If children tables are large? #

In our scenario, person and company are large tables. A straight ALTER TABLE is not feasible. We began this discussion assuming there’s a problem with ALTER in the first place.

Also, for asynchronous online schema changes the situation is much more complex since we need to place more locks.

Can we ALTER the children with Online Schema Change? #

We illustrate what it would take to run an online schema change on each of the large children, concurrently to, and coordinated with, an online schema change on the parent. Break down follows.

When can we start OSC on children? #

We want the children to point their FK to country_ghost. So we must kick the migration on each child after the parent’s migration creates the ghost table, and certainly before cut-over.

Initially, the parent’s ghost table is empty, or barely populated. Isn’t that a problem? Pointing to a parent table which is not even populated? Fortunately for us, we again remember we can disable foreign key checks as our OSC tool populates the child table. Yes, everything is broken at first, but we promise the server and the user that we will figure it all out at cut-over time.

So far, looks like we have a plan. We need to catch that notification that country_ghost table is created, and we kick an online migration on person and on company.

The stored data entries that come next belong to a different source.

Estimates from a network trained on simulations for possibly hypothetical materials (not calculations).

When the (11-20) surface of BeV2N4 (space group R-3) is calculated with ML-r²SCAN+rVV10, the ionisation energy is 6.17 eV.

Approximate values from a learned model for real and hypothetical materials (not calculations):

[ML-DFT (r2SCAN)] ReAgBa2O6 [I4/m]: predicted bandgap = 1.35 eV
[ML-HSE06, on the structure from r²SCAN+U] Cu5Gd5Ra3Ba2B5O25 [P-1]: ε_inf = 3.87
[ML-r²SCAN+U] Ca5Mn4FeO10 [P4/mmm]: predicted bandgap = 1.73 eV
[ML-DFT (r2SCAN)] Al [Fm-3m], dilute Ga solute: solution enthalpy referenced to the pure solute element = 0.30 eV
[ML-DFT (r2SCAN)] AlAg7Ba2 [P-4m2]: E_form = -0.16 eV per atom
[ML-DFT (r2SCAN)] Ca14SbMo17O44 [Cmce]: effective mass of electrons = 4.7 m_0
[ML-hybrid DFT (HSE06)] Bi4Sn3Ti3O18 [C2/m]: predicted bandgap = 3.58 eV
[ML-r²SCAN with HSE06's shift] amorphous Co40In20Ga21Si19 oxide (remark: a learned potential made the glass; this method failed a lab check): predicted Tauc gap = 3.67 eV
[ML-DFT (r2SCAN)] NaCsSi2O5 [Pna21], Si/Na site exchange, charge: 0: defect formation energy E_form of a closely spaced antisite pair = 3.91 eV
[ML-DFT (r2SCAN)] W2Sn2In2Sr2Ba3N12 [C2/c]: ε_inf = 5.57
[ML-r²SCAN+rVV10] SnS2O8 [C2/c]: B0 = 26.5 GPa
[ML-GW (G0W0@r²SCAN)] AlLaS3 [P21/m]: predicted bandgap = 2.96 eV
[ML-r²SCAN+rVV10] C3H2AgN3O2 [P21/c]: effective mass of electrons = 4.3 m_0
[ML-hybrid DFT (HSE06)] Ba2SiBi3SbSe10 [P1], (-111)-oriented surface, from the bulk band edges: ionization energy = 5.49 eV
[ML-DFT (r2SCAN)] Fe3Ta on amorphous SiO2 (remark: a learned potential made the glass): unrelaxed work of separation = 1.92 J m-2
[ML-r²SCAN+rVV10 with HSE06 band edges] P63/mmc Ti(10-11) on F-43m BAs(111)A, fit 2 (remark: this method failed a lab check): n-type Schottky barrier = 0.88 eV
[ML-r²SCAN+rVV10 with HSE06 band edges] ZrTe2 contact to 1L-ZrNCl (remark: this method failed a lab check): n-type Schottky barrier = 0.40 eV
[ML-HSE06 with spin–orbit coupling] Si0.25Ge0.75/Zn0.25Mg0.75S heterostructure (substrate: Si0.5Ge0.5(110)) (remark: this method failed a lab check): conduction band step from Si0.25Ge0.75 to Zn0.25Mg0.75S = 0.32 eV
[ML-DFT (r2SCAN)] Tl3Ru/amorphous ZrO2 gate stack (remark: a learned potential made the glass): unrelaxed work of separation = 0.31 J m-2
[ML-r²SCAN+rVV10] Ag6Be3ZrNa2Br18 [C2]: effective mass of electrons = 7.2 m_0
[ML-r²SCAN+rVV10] HfC(100)/hexagonal NbN(10-10) (remark: this method failed a lab check): interface separation energy = 1.57 J m-2
[ML-DFT (r2SCAN)] Au5LaV4 [P4/mmm]: B0 = 117 GPa
[ML-r²SCAN+rVV10 with HSE06 band edges] Pd(001) deposited on WO3(−101): n-type Schottky barrier = 0.10 eV
[ML-r²SCAN+U] BaErMn2O5 [P-31m] (remark: 4f levels left out): predicted bandgap = 0.34 eV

Task: estimate the ML model of a dielectric-dependent hybrid + SOC result for SrZr0.25Hf0.75O3/Sr0.5Pb0.5Hf0.25Ti0.75O3 on BaSnO3(001) (remark: this method failed a lab check).
Answer: band offset VBM(SrZr0.25Hf0.75O3) − VBM(Sr0.5Pb0.5Hf0.25Ti0.75O3) -1.24 eV

Task: estimate the ML model of a dielectric-dependent hybrid + SOC result for BaHf0.75Ti0.25O3/SrSnO3 on KTaO3(001) (remark: this method failed a lab check).
Answer: band offset VBM(BaHf0.75Ti0.25O3) − VBM(SrSnO3) 0.48 eV

Q: What does an ML model of a dielectric-dependent hybrid + SOC give for the PbSnO3/LaxBi1−xInO3 (x = 0.5) interface, strained to BiInO3 (001) (remark: this method failed a lab check)?
A: The band offset VBM(PbSnO3) − VBM(La0.5Bi0.5InO3) is -0.04 eV.

Q: What does an ML model of a dielectric-dependent hybrid + SOC give for the β-(AlxGa1−x)2O3 (x = 0.75)/β-Al1.25In0.25Ga0.5O3 interface, strained to β-Ga2O3 (010) (remark: this method failed a lab check)?
A: The band offset VBM(β-Al1.5Ga0.5O3) − VBM(β-Al1.25In0.25Ga0.5O3) is 0.02 eV.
Estimates, from a fitted model

# ML-estimated direct band gap [eV]; ML-estimated dielectric constant; ML-estimated formation enthalpy [eV atom⁻¹]; ML-estimated band gap [electron-volts]; ML-estimated hardness [GPa]
monoclinic La0.53Bi1.47S3 (C2/m, no. 12) 1.4 57 -0.85 0.98 1.48
CaSe0.67Te0.33 4.0 10.4 -2.17 3.69 2.05
Al2AgBr7 4.6 4.65 -1.19 4.56 0.68
NaCr2.96Sc0.04O8 2.1 8.7 -1.93 1.51 4.45
SnNCl 3.5 11.0 -0.50 2.51 3.87
SrTmAgSe3 2.4 14.1 -1.68 2.18 1.72
Ag2I5Sc 2.2 8.4 -0.88 2.33 0.96
HfSiS4 2.9 10.7 -1.30 2.91 4.04
K0.04Rb0.96InS2 3.5 8.7 -1.14 3.22 1.26
Al0.75In0.25As 2.3 11.2 -0.51 2.10 5.2
Cs2TeN2 1.9 8.8 -0.38 1.83 1.37
cubic Ba3Sb2 (Ia-3, no. 206) 0.9 19.6 -1.17 0.94 1.44
GeSe0.87S0.13 (Pnma) 1.2 22.0 -0.29 1.23 1.32
tetragonal ZnSnP0.53As1.47 (I-42d, no. 122) 1.2 14.1 -0.27 0.95 5.1
Rb2Au2SCl2O6 3.2 5.6 -1.20 2.54 1.28
Ge0.73Sn0.27S 1.4 25.9 -0.41 1.42 1.17
IrSb3Si3 1.1 23.0 -0.27 0.77 8.0
Na3CO2 4.7 7.4 -1.41 4.00 1.47
HfOF 1.4 12.9 -3.37 1.23 11.0
Na2HfO3 6.0 13.1 -2.91 5.79 4.63
HfZnO3 5.5 20.2 -3.00 5.14 9.7
Mg5Te4O 2.5 9.3 -1.34 2.60 1.61
Pb0.73Sr0.27Ti0.995Mn0.005O3 3.3 258 -2.77 3.26 5.5
LaMoN3 1.9 39.7 -1.05 1.08 8.7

When do we cut-over each migration? #

We absolutely can’t cut-over country before person and company are complete. That’s why we embarked on altering the children in the first place. We must have the children’s foreign keys point to country_ghost before cutting it over.

But now, we need to also consider: when is it safe to cut-over person and company? It is only safe to cut-over when referential integrity is guaranteed. We remember that throughout the parent’s migration there’s no such guarantee. surely not while the table gets populated. And for asynchronous-based migrations, even after that, because the ghost table always lags a bit behind the original table.

The only way to provide referential integrity guarantee for asynchronous based migrations is when we place a write lock on the parent table (country). Let’s try that. We lock the table for writes, and sync up country_ghost until we’re satisfied both are in complete sync. Now’s logically a safe time to cut-over the children.

But notice: this is a single, unique time, where we must cut-over all children, or none.

Best case scenario for cutting-over #

In the best scenario, we place a lock on country, sync up country_ghost, hold the lock, then iterate all children, and cut-over each. All children operations are successful. We cut-over the parent.

But this best case scenario depends on getting the best case scenario on each of the children, to its own. Remember, an ALTER on a child table means we have to DROP the child’s old table. Recall the impact it has in production. Now multiply by n children. The ALTER on country, and while holding a write lock,  will need to sustain survive DROP on both person_OLD and company_OLD. This ie best case.

Less than best case scenario is unfortunately a disaster #

We don’t have the room for problems. Suppose person cuts over, and we DROP person_OLD. But then company fails to cut-over. There’s DDL timeout.

We can’t roll back. person is now committed to company_ghost. We can try cutting over company again, and again, and again. But we are not allowed to fail. During these recurring attempts we must keep the lock on country. And try again company. Did it succeed? Good. We can cut-over country and finally remove the lock.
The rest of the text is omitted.